WORK TASK
Among the records that follow, find each line holding the word "tetragonal" and copy it.

LISTED ENTRIES
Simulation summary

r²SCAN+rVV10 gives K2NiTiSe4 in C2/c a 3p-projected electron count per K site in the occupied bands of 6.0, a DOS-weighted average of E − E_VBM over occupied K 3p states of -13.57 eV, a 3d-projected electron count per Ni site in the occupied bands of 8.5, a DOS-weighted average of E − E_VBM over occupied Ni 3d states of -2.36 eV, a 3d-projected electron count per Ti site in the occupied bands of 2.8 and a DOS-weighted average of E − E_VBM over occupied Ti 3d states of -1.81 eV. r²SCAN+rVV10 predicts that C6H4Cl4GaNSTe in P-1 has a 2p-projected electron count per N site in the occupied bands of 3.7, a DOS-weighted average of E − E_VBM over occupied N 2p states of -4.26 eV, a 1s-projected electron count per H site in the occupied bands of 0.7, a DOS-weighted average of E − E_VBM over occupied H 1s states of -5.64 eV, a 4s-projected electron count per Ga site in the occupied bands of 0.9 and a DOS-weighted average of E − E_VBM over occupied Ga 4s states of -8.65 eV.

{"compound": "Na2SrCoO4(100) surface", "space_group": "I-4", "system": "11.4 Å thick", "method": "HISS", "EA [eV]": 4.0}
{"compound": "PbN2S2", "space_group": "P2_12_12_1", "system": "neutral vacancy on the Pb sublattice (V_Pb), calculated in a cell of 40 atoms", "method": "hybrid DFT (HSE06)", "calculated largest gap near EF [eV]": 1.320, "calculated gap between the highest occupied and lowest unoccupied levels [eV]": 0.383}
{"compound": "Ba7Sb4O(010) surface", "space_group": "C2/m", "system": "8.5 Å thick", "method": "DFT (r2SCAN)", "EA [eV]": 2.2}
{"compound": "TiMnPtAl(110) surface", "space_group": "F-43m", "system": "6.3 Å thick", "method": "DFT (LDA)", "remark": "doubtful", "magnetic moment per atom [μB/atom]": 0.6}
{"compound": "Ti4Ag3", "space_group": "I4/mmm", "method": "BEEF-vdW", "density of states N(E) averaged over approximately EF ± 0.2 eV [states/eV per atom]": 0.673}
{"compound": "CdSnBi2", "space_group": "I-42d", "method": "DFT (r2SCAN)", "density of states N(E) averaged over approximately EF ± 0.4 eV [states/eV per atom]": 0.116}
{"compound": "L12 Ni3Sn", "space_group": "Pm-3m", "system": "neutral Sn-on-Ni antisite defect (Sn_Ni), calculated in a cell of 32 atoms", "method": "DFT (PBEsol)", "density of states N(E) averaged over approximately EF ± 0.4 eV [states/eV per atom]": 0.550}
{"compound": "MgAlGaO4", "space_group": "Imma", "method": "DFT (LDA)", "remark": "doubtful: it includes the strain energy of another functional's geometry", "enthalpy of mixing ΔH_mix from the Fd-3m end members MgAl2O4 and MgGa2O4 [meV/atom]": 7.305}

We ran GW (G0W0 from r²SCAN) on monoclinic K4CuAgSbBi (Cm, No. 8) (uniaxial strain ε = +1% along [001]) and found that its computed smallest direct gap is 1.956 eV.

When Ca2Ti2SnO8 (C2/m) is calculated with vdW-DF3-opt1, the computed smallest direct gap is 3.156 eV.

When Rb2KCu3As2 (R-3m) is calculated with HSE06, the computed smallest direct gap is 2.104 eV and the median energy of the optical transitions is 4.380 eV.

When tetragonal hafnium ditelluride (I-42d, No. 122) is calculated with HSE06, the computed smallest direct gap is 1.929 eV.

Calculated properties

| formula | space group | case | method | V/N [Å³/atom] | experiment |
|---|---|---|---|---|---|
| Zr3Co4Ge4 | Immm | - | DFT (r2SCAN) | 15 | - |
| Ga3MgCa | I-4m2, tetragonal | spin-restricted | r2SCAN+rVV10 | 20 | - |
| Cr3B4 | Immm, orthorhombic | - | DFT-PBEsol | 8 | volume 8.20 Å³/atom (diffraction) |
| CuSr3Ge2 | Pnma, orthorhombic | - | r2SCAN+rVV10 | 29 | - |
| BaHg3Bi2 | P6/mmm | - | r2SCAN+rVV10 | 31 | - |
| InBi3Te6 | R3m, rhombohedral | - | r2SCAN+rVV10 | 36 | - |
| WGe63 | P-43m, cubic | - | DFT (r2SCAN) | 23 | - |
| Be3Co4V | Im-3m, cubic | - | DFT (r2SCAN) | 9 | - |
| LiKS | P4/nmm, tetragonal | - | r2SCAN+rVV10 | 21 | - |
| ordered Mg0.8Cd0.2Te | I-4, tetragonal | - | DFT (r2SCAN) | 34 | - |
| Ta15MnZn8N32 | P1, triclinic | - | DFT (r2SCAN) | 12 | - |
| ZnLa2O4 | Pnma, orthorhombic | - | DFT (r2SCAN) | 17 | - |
==
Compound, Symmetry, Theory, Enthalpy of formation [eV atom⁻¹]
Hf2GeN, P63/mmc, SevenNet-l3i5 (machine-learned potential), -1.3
...
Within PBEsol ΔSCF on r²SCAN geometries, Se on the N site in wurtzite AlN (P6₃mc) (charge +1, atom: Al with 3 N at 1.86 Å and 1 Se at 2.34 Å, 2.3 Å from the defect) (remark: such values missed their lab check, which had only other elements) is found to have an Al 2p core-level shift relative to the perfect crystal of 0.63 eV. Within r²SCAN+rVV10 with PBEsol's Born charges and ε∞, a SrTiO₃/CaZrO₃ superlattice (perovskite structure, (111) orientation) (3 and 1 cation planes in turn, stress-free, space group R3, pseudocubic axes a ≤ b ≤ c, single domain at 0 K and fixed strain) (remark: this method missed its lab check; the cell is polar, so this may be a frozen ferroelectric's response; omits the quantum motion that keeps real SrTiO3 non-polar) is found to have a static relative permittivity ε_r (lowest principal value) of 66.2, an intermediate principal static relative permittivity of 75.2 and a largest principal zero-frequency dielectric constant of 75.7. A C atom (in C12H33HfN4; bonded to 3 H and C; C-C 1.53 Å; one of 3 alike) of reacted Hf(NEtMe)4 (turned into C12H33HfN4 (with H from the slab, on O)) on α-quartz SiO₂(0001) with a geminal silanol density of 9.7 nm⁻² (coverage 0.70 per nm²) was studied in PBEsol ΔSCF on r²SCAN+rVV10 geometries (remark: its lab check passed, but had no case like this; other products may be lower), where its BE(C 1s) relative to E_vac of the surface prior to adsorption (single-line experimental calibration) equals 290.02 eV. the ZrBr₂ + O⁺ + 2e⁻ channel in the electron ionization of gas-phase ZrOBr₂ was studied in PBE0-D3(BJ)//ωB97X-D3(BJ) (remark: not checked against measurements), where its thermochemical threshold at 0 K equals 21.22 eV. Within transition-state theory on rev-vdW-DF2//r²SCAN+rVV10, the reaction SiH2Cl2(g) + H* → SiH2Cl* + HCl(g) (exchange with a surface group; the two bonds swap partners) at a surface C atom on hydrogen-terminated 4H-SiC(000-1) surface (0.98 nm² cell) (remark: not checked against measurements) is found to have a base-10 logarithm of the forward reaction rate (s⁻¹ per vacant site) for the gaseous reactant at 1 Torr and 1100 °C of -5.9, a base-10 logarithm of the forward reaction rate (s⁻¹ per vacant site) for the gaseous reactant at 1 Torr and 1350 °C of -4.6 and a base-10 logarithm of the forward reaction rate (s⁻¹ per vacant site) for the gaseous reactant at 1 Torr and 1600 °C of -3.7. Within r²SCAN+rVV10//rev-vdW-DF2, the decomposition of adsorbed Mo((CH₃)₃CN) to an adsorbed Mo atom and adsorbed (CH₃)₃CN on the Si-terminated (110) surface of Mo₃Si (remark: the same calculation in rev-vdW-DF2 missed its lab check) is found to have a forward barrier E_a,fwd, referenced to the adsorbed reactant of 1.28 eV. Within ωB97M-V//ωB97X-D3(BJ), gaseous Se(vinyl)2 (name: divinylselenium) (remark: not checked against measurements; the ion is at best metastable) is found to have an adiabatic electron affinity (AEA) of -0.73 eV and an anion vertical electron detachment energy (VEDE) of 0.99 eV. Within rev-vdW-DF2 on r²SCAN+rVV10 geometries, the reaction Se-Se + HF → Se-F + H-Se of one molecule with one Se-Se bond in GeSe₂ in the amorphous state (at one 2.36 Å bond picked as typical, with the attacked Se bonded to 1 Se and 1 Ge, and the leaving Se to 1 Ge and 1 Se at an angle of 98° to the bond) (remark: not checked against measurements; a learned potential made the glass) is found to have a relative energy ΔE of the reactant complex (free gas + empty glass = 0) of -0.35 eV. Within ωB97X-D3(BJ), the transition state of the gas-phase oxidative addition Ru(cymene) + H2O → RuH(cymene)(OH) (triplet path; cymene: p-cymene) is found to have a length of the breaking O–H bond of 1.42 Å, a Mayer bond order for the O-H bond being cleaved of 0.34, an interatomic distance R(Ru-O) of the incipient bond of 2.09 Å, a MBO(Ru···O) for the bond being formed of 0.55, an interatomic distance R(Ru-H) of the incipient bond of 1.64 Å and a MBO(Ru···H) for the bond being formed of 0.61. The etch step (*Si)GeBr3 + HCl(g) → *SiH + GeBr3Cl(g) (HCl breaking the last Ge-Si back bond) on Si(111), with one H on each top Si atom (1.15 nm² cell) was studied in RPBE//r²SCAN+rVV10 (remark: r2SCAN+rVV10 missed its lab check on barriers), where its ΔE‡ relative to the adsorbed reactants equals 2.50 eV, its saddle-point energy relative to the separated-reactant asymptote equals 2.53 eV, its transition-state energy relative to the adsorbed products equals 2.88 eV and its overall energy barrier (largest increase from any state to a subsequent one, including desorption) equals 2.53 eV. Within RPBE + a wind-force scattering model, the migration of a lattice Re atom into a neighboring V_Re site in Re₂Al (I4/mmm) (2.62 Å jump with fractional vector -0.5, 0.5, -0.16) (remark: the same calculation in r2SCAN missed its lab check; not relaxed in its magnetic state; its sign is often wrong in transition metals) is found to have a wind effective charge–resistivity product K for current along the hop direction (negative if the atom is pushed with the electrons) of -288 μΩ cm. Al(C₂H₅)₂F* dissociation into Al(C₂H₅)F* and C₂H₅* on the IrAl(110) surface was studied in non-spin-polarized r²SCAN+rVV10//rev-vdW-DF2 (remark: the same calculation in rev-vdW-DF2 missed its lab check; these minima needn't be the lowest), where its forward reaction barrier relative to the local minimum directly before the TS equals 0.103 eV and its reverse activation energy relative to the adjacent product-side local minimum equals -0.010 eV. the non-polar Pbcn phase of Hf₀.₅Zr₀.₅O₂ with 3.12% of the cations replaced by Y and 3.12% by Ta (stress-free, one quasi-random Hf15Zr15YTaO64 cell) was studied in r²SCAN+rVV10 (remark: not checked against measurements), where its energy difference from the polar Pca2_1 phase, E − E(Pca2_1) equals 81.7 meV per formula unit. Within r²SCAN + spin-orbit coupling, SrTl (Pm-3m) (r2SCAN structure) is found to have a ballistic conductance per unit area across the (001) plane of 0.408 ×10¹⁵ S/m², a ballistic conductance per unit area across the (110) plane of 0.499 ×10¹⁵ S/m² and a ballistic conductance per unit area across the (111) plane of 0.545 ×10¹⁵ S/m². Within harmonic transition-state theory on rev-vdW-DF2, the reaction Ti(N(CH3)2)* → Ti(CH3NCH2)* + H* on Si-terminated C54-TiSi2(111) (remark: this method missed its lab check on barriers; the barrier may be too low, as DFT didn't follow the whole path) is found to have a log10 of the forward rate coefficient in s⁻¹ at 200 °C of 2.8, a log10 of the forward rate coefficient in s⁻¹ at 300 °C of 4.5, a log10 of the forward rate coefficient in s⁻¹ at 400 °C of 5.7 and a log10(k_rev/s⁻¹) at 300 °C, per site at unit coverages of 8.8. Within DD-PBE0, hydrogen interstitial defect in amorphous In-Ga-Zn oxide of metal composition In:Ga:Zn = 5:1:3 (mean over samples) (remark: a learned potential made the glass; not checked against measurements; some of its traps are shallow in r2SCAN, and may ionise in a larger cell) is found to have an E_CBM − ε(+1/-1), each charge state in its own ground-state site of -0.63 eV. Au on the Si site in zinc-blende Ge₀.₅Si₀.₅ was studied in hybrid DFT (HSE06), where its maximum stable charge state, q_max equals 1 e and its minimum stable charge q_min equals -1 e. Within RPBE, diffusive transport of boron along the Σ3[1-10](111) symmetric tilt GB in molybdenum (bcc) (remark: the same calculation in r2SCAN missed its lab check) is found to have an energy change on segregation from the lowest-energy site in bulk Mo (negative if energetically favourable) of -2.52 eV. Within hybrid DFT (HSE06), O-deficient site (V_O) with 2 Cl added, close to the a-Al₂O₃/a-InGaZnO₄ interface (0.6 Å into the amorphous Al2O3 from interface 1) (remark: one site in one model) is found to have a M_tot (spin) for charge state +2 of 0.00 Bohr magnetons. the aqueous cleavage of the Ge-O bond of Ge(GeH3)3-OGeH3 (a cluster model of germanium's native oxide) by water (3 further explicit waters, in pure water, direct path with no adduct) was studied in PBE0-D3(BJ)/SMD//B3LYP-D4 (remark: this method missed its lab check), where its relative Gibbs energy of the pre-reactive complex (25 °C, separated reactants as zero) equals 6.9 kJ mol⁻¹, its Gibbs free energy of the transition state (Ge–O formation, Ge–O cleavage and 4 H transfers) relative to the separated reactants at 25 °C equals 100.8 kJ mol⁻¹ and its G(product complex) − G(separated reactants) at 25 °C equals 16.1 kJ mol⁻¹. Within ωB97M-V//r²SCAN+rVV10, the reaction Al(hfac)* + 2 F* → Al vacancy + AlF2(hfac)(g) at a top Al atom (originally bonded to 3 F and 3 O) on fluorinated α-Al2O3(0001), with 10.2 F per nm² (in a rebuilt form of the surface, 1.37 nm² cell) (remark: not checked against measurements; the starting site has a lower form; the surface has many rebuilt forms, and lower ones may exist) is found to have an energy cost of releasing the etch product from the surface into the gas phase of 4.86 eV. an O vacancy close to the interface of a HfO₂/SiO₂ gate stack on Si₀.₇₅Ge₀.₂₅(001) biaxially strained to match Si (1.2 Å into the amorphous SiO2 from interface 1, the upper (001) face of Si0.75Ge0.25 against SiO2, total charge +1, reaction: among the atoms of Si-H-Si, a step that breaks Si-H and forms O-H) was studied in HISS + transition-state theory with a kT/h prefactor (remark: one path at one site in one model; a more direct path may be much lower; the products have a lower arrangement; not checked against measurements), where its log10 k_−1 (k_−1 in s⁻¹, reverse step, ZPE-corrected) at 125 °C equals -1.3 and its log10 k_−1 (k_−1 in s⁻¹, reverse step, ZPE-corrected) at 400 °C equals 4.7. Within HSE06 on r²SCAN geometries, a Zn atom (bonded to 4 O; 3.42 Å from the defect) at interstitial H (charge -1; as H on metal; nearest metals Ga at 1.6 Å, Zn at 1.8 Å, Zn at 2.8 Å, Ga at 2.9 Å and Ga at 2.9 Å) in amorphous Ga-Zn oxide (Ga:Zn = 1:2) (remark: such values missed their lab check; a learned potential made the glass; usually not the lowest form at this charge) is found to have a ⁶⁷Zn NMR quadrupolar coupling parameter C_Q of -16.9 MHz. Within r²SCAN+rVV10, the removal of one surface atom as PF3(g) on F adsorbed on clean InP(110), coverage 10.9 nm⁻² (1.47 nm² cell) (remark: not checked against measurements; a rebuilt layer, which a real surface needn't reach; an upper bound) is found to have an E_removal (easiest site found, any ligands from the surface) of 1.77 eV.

SOLUTION TO THIS EXERCISE
When tetragonal hafnium ditelluride (I-42d, No. 122) is calculated with HSE06, the computed smallest direct gap is 1.929 eV.
| Ga3MgCa | I-4m2, tetragonal | spin-restricted | r2SCAN+rVV10 | 20 | - |
| LiKS | P4/nmm, tetragonal | - | r2SCAN+rVV10 | 21 | - |
| ordered Mg0.8Cd0.2Te | I-4, tetragonal | - | DFT (r2SCAN) | 34 | - |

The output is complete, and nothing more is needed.